Holding jig 147 comprises main body 147A of generally rectangular plate
form. Main body 147A is preferably resin molded with an integral pair of
side walls 147B and a plurality of partitions 147C parallel to side wall
147B and spaced apart from each other. Between side walls 147B and the
adjacent partitions 147C, as well as between adjacent partitions 147C,
terminal receiving chambers 147E accommodate terminals 31A.
Cross pieces 147F extend parallel to the plane of main body 147A and are
desirably integral therewith. Each receiving chamber 147E is in channel
form with a U-shaped cross section. The upper edge (as shown in FIGS. 4
and 5) of each chamber 147E comprises a terminal entry 147G for insertion
of terminal 31A lead by tip T1. The lower edge (as seen in FIGS. 4 and 5)
comprises terminal exit 147H to allow terminals 31A to be removed
therethrough.

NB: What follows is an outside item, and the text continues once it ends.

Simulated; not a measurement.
{"formula": "LaNi5", "space_group": "P6/mmm", "property": "the elastic constants, and the bulk, shear and Young's moduli, in a hybrid", "method": {"name": "small strains in a hybrid, starting from the crystal as relaxed in B3LYP", "program": "dft", "run_in": "B3LYP", "in_general": "The crystal is strained slightly along each independent direction, in the hybrid that relaxed it and its own magnetic order. Each cell's atoms are relaxed on a coarse k-mesh, and r²SCAN's change of stress on a fine one corrects for that, except in a magnetic or correlated insulator, or where a strain nearly closes r²SCAN's gap. The moduli are Hill's means at 0 K. The DFT code relaxes the crystal and each strained cell's atoms, and gives the stresses. Our own scripts combine them and fit the constants.", "caveats": ["Those differ slightly, which adds to the error of any difference between the runs, and can by itself fail a check."]}, "caution": "Some of these results are doubtful; see the notes after them.", "structure": {"cell": {"a": 4.996, "c": 4.155}, "sites": [["La", "1a", 0, 0, 0], ["Ni", "2c", "1/3", "2/3", 0], ["Ni", "3g", 0.5, 0, 0.5]], "relaxed_in": "B3LYP", "starting_structure": "a measured one from the Crystallography Open Database"}, "values": {"bulk_modulus_in_GPa": 116, "shear_modulus_in_GPa": 46, "Young's_modulus_in_GPa": 122}, "notes_on_the_results": {"notes": ["The DFT code strained the relaxed crystal in B3LYP. Its largest moment is 0.64 μB. Its stresses are corrected for a coarse k-mesh by runs of r²SCAN. r²SCAN has next to no gap there, so a second coarse mesh checks that correction. With unscreened exchange a metal's shear constants may be further off. HSE06 is poor for d metals. In a magnetic alloy or element, B3LYP has several states of the d orbitals, and one of lower symmetry may lie below this one. In our tests in HSE06 one did in four of eight such metals, by 0.04 to 0.21 eV per atom.", "Elastic constants in GPa (atoms relaxed under strains of about 2%, x along a and y in the plane of a and b): C₁₁ = 182, C₁₂ = 108, C₁₃ = 68.3, C₃₃ = 194, C₄₄ = 47.2.", "A polycrystal, by Hill's mean: bulk modulus 116 GPa, shear modulus 46.0 GPa, Young's modulus 122 GPa, Poisson's ratio 0.33.", "With 252 k-points on the coarse mesh in place of 150, the bulk and shear moduli are 116 and 44.1 GPa, and single strains' stiffnesses move by up to 8%.", "Held at B3LYP's lattice and not its own, and with its atoms relaxed, r²SCAN gives a bulk modulus of 105 GPa and a shear modulus of 47.4 GPa."], "on_the_method": {"caveats": ["The DFT code strained the relaxed crystal in B3LYP. Its largest moment is 0.64 μB. Its stresses are corrected for a coarse k-mesh by runs of r²SCAN.", "With 252 k-points on the coarse mesh in place of 150, the bulk and shear moduli are 116 and 44.1 GPa, and single strains' stiffnesses move by up to 8%.", "r²SCAN has next to no gap there, so a second coarse mesh checks that correction. With unscreened exchange a metal's shear constants may be further off. HSE06 is poor for d metals. In a magnetic alloy or element, B3LYP has several states of the d orbitals, and one of lower symmetry may lie below this one. In our tests in HSE06 one did in four of eight such metals, by 0.04 to 0.21 eV per atom."]}}, "run_times": {"this_calculation": ["r²SCAN relaxation in a fixed cell for the elastic constants, 5 runs (6 atoms, 3,136 k-points, spin-polarised): from 25 s (1 step) to 5.1 min (5 steps) on 16 vCPUs, summing to 11 min.", "B3LYP relaxation in a fixed cell for the elastic constants, 5 runs (6 atoms, 150 k-points, spin-polarised): from 93 s (1 step) to 13 min (3 steps) on 16 vCPUs, summing to 24 min.", "r²SCAN single point for the elastic constants, 7 runs (6 atoms, spin-polarised): from 11 s (150 k-points) to 24 s (252 k-points) on 4 vCPUs (AMD EPYC), summing to 1.9 min.", "r²SCAN single point for the elastic constants, 2 runs (6 atoms, spin-polarised): 14 s (150 k-points) and 16 s (252 k-points) on 4 vCPUs (AMD EPYC).", "r²SCAN single point for the elastic constants, 5 runs (6 atoms, 3,136 k-points, spin-polarised): 19 to 67 s each on 16 vCPUs, summing to 3.5 min.", "B3LYP single point for the elastic constants, 4 runs (6 atoms, 252 k-points, spin-polarised): 3.0 to 19 min each on 16 vCPUs (Intel Xeon), summing to 36 min.", "Together these used 20 vCPU-hours."]}}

Thus, entry 147G and exit 147H allow terminals 31A to enter
and leave receiving chamber 147E by movement thereof in one direction.
Each of cross pieces 147F is spaced apart from its adjacent cross piece
147F by gap 147L. Gap 147L constitutes an opening through which cable 31
may pass both inwardly and outwardly.
Receiving chambers 147E are provided with ribs 147J extending from entry
147G to exit 147H and are advantageously integrally formed with chambers
147E. Each rib 147J comprises inclined surface J1, which guides terminal
31A as it is introduced into chamber 147E through entry 147G in a terminal
entering direction (arrow A1 in FIGS. 4 and 5). Thereafter, ramp J2, which
rises smoothly away from body 147A, guides terminals 31A so that edge J3
is resiliently lifted away from main body 147A. Contiguous to ramp J2 is
stop J4, which is adapted to enter lance hole T4 when terminal 31A is
fully in chamber 147E. Thus, rib 147J and stop J4 cooperate to allow
terminal 31A to be temporarily held in receiving chamber 147E and to
release terminal 31A when terminal 31A is urged in terminal entering
direction A1.
With reference to FIG. 5, when Tip T1 of terminal 31A enters entry 147G and
moves into receiving chamber 147E along ramp J2, stop J4 is displaced
toward main body 147A as a result of resilient deflection of edge J3,
thereby allowing terminal 31A to enter. When stop J4 is opposite lance
hole T4, it enters hole T4 and terminal 31A is firmly held between side
walls 147B, partitions 147C, main body 147A, and cross pieces 147F, by the
elasticity of edge J3.
The back side of guide J41, which guides the lower surface of tip T1, is
smoothly connected to ramp J2 and shoulder J42, as shown in FIG. 2. As
terminal 31A moves in direction A1, after being temporarily held, the back
face of guide J41 is displaced by the rim of lance hole T4, thereby
releasing stop J4. However, if terminal 31A is pulled towards entry 147G,
shoulder J42 bears against lance hole T4 and prevents movement of terminal
31A. Therefore, terminal 31A will not release in this direction. Moreover,
if it is attempted to introduce 31A from exit 147H, shoulder J42 of stop
member J4 contacts terminal 31A and prevents entry. Therefore, if an
operator tries to manually insert terminal 31A into holding jig 147 from
the wrong direction, stop J4 will prevent the error.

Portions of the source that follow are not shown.